The work load is what truly defines junior year. Teachers now expect students to have mastered the skills of writing, math, critical thinking, and critical reading. They mercilessly pile homework onto their pupils, crushing them under mountains of reading, writing, and problems. Some English classes this year were required to answer upwards of 80 questions about a single novel while planning and writing an essay about that novel. Both assignments were due on the same day.
Math teachers demand that juniors keep up with their homework, constantly reminding them that “this is the year that counts!” History teachers do not budge on Oral History Project deadlines, and expect college-level researching and writing out of their students. AP U.S. History doesn’t even halt learning during the project, requiring their students to juggle large amounts of work along with their other courses.
Language and Science teachers expect the same level of diligence and focus in their classes, declaring that their course is equally as important. Many juniors will be found running to a classmate in the morning, asking, “Did you get the physics? I ran out of time! I was up so late doing my other homework,” or “We have a test today? I had no time to study last night anyway.”
Poise is essential to surviving junior year, and without it one could be crushed by the academics.
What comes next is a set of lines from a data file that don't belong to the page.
DFT results

1. monoclinic zirconium titanium silicide (ZrTi$_{3}$Si$_{4}$) in Pm, monoclinic: DFT-PBE shortest distance from Ti to its first shell of neighbours 2.575 Å, longest distance from Ti to its first shell of neighbours 2.863 Å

DFT results

dissociative electron attachment to gas-phase BCl3(THF) yielding BCl3⁻ and tetrahydrofuran, thf: tetrahydrofuran | PBE0-D3(BJ)//ωB97X-D3(BJ) (remark: not checked against measurements) | minimum energy thermochemically required for the reaction at 0 K 0.12 eV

Simulation summary

ScZn2 (P6_3/mmc, hexagonal), Zn-site Cd (6-fold site), 1-in-24 replacement / r²SCAN+SOC (remark: doubtful: it includes the strain energy of another functional's geometry) / energy of substitution 0.43 eV
Ir3Zn7 (P-1, triclinic), Zn-site Hg (site 4 of 4), 1-in-21 replacement / r2SCAN / energy of substitution 1.05 eV
RbAg2PS2Se2 (C2, monoclinic), Ag-site Hg, 1-in-8 replacement / PBEsol (remark: doubtful) / energy of substitution 0.59 eV
Ruddlesden-Popper Ba2SnO4 (I4/mmm), Na substituting for Ba, 1 in 10 / r2SCAN / energy of substitution 4.95 eV
Cu7Al (Fm-3m, cubic), Al-site Zn, 1-in-4 replacement / r²SCAN+SOC / energy of substitution 0.50 eV
Hf3Rh2In3 (P31m, trigonal), In-site Sn, 1-in-18 replacement / r2SCAN / energy of substitution -0.07 eV
Ca2Bi2O7 (Imma, orthorhombic), Bi-site Ge (site 2 of 2), 1-in-8 replacement / PBEsol / energy of substitution -1.43 eV
MgCd4Hg3S8 (P3m1, trigonal), Hg-site Al (site 3 of 3), 1-in-9 replacement / r2SCAN / energy of substitution -1.76 eV
Ti2RhCuAl8 (P4/mmm), Hg substituting for Al (next to 5 Al, 2 Rh and 2 Ti), 1 in 16 / optB86b-vdW (remark: doubtful: it includes the strain energy of another functional's geometry) / energy of substitution 0.57 eV
rock salt indium phosphide, In-site Si, 1-in-16 replacement / r²SCAN+D4 / energy of substitution 0.50 eV
dihafnium silicide (I4/mcm, tetragonal), Hf-site Sc, 1-in-16 replacement / PET-OMAD-S (machine-learned potential) / energy of substitution 0.24 eV
Sn2GeSi3N8 (Cm, monoclinic), N-site C (site 1 of 6), 1-in-16 replacement / PBEsol / energy of substitution 3.36 eV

But all the academics are driven by one huge factor: college.
College is the biggest fear of all juniors. If you get a C in a class, on a test, on a paper, it’s as if God himself has damned you to a life of flipping burgers. Juniors plan their entire lives around the college process, thinking to themselves, “Will this look good on my application?” Clubs, community service, and other extra-curricular programs are all picked, more or less, to aid a student in the college process.
Junior Jessica Figueroa said, “I applied to summer programs at a lot of colleges to experience the application process, to some extent, and to give me something to put down on my real application.”
Juniors spend weekend mornings or week nights at SAT prep classes to ensure they get a good score on the test that millions of students across the country lose sleep over. Some choose the ACT, but even that choice is complex and nerve-wracking. Picking schools to tour, looking for strong programs, and determining what school is “right for you” can drive some juniors insane.
Parents, too, can be the bane of a junior. They are always there to remind their children what they aren’t doing right, not well enough, or enough of to get into school. They constantly hover over their children, pointing out their grades and teacher comments as if constant reminders will be a strong enough motivator. Usually, it isn’t.
So how does one confront junior year? To combat the beast that is the 11th grade, a student must be prepared to sacrifice weekends, favorite TV shows, hobbies, sleep, and their vices in order to succeed. They must listen to their teachers, advisors, and (sometimes) their parents. They must trust that when they are lost in the algebra forest, their calculator can save them from the physics dragons. They have to get that one can’t always mention Howard Zinn, especially if only to say a certain group consisted of “active agents.” They have to understand that tone equals diction, diction equals word choice, and that one can always write about how society tortures the soul.